Menu

munged not running on compute nodes

Lee H.
2016-05-17
2016-05-25
  • Lee H.

    Lee H. - 2016-05-17

    I installed the slurm-roll (for the first time) on a Dell cluster (5 compute nodes, each with 2 socks, 12 cores each) yesterday. I'm running rocks 6.2. The install went smoothly, after reboot and kickstart it seemed like I would be able to use everything correctly, but sinfo shows that the "CLUSTER" partition is down:

    # sinfo
    PARTITION AVAIL TIMELIMIT NODES STATE NODELIST
    DEBUG up infinite 0 n/a
    CLUSTER up infinite 5 down compute-0-[0-4]
    WHEEL up infinite 5 down compute-0-[0-4]
    WHEEL up infinite 1 idle wintermute

    I then found in /var/log/munge on the compute-0-0 node (and subsequently on the rest of the nodes) that it is not finding /var/run/munge.socket.2. As root, if I "tentakel sinfo" I get the following for each node

    ### compute-0-0(stat: 0, dur(s): 2.32):
    sinfo: error: If munged is up, restart with --num-threads=10
    sinfo: error: Munge encode failed: Unable to access "/var/run/munge/munge.socket.2": No such file or directory
    sinfo: error: authentication: Munged communication error
    slurmloadpartitions: Protocol authentication error

    On the head node, /var/run/munge has munge.socket.2:
    # ls -l /var/run/munge
    total 4
    -rw-r--r-- 1 munge munge 5 May 16 16:40 munged.pid
    srwxrwxrwx 1 munge munge 0 May 16 16:40 munge.socket.2

    For setup, I installed using the commands in the pdf that came with the latest release, and I have checked the compute nodes to see if munged is running (ps aux | grep munge), and it is not.

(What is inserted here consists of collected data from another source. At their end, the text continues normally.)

First-principles data

[PET-OMAD-S (machine-learned potential)] SrScSn2Si2 (Amm2): volume = 23 Å³ per atom
[GGA-PBEsol] rock-salt InSe (Fm-3m): volume = 25 Å³ per atom
[rigid-ion Morse (force field)] ordered TiSi0.5Ge0.5O4 (Immm): volume = 10 Å³ per atom
[GGA-PBEsol] MoWP2O10 (P4mm): volume = 11 Å³ per atom
[GGA-PBEsol] ordered Zr0.5Ti0.5O2 (C2/m): volume = 13 Å³ per atom
[GGA-PBEsol] Si2C (Fd-3m): volume = 11 Å³ per atom
[GGA-PBEsol] ordered Sn0.5Si0.5O2 (Fmmm): volume = 23 Å³ per atom
[PET-OMat-S (machine-learned potential)] ordered MgSn0.5Si0.5N2 (Pc): volume = 13 Å³ per atom
[GGA-PBE] Ru2ZnGe (P4/mmm): volume = 14 Å³ per atom
[PET-OMat-S+D3(BJ) (machine-learned potential)] InAlPAs (R3m): volume = 24 Å³ per atom
[PET-OMAD-S (machine-learned potential)] ordered Ba0.5Sr0.5TiO3 (R3m): volume = 12 Å³ per atom
[PET-OMat-S (machine-learned potential)] BiSbSTe2 (Pm): volume = 34 Å³ per atom
[GGA-PBE] Na3In (Fm-3m): volume = 30 Å³ per atom
[LDA+U] Ta2NbVO10 (Pm): volume = 11 Å³ per atom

I know nothing about munge, is there some setup that I should have done to get munged running on the compute nodes?

    Thanks for your help.

    ~Lee Harding

     
    • Werner Saar

      Werner Saar - 2016-05-18

      Please check /etc/passwd and /etc/group for munge user and group on the headnode and the compute nodes.

      Regards
      Werner

       
  • Lee H.

    Lee H. - 2016-05-18

    They are both there, although, the group on the compute nodes is "munge:x:399:", and on the head node it is "munge:x:402". munge in /etc/passwd on the compute nodes is munge:x:399:399:Runs Uid 'N' Gid Emporium:/var/run/munge:/sbin/nologin
    and on the headnode it is
    munge:x:402:402:Runs Uid 'N' Gid Emporium:/var/run/munge:/bin/sh

    So it looks like there is a conflict in the group number, on the compute node /var/log/munge/munged says:
    2016-05-18 07:24:57 Notice: Running on "compute-0-3.local" (8.8.8.251)
    2016-05-18 07:24:57 Info: PRNG seeded with 1024 bytes from "/dev/urandom"
    2016-05-18 07:24:57 Error: Keyfile is insecure: "/etc/munge/munge.key" should be owned by uid=399

    On compute-0-0, if I do ls -l /etc/munge/munge.key
    -r-------- 1 402 402 1.0K May 18 07:24 /etc/munge/munge.key

    On the compute-0-0 I just did "chown 399:399 /etc/munge/munge.key", then ls -l /etc/munge/munge.key gives:
    -r-------- 1 munge munge 1.0K May 18 07:24 /etc/munge/munge.key

    and rebooted and after reboot, it goes back to 402. I've tried rocks sync user; rocks sync slurm and /boot/kickstart/cluster-kickstart, and it still goes back to 402. Should I just change the gid on the head node to 399?

     
    • Werner Saar

      Werner Saar - 2016-05-19

      Hi,

      the correct setting is: 399 for uid and gid on all nodes.
      Try to correct this.
      And to not use munge from the Epel repository.

      Best regards
      Werner

      On 05/18/2016 08:08 PM, Lee H. wrote:

      They are both there, although, the group on the compute nodes is "munge:x:399:", and on the head node it is "munge:x:402". munge in /etc/passwd on the compute nodes is munge:x:399:399:Runs Uid 'N' Gid Emporium:/var/run/munge:/sbin/nologin
      and on the headnode it is
      munge:x:402:402:Runs Uid 'N' Gid Emporium:/var/run/munge:/bin/sh

      So it looks like there is a conflict in the group number, on the compute node /var/log/munge/munged says:
      2016-05-18 07:24:57 Notice: Running on "compute-0-3.local" (8.8.8.251)
      2016-05-18 07:24:57 Info: PRNG seeded with 1024 bytes from "/dev/urandom"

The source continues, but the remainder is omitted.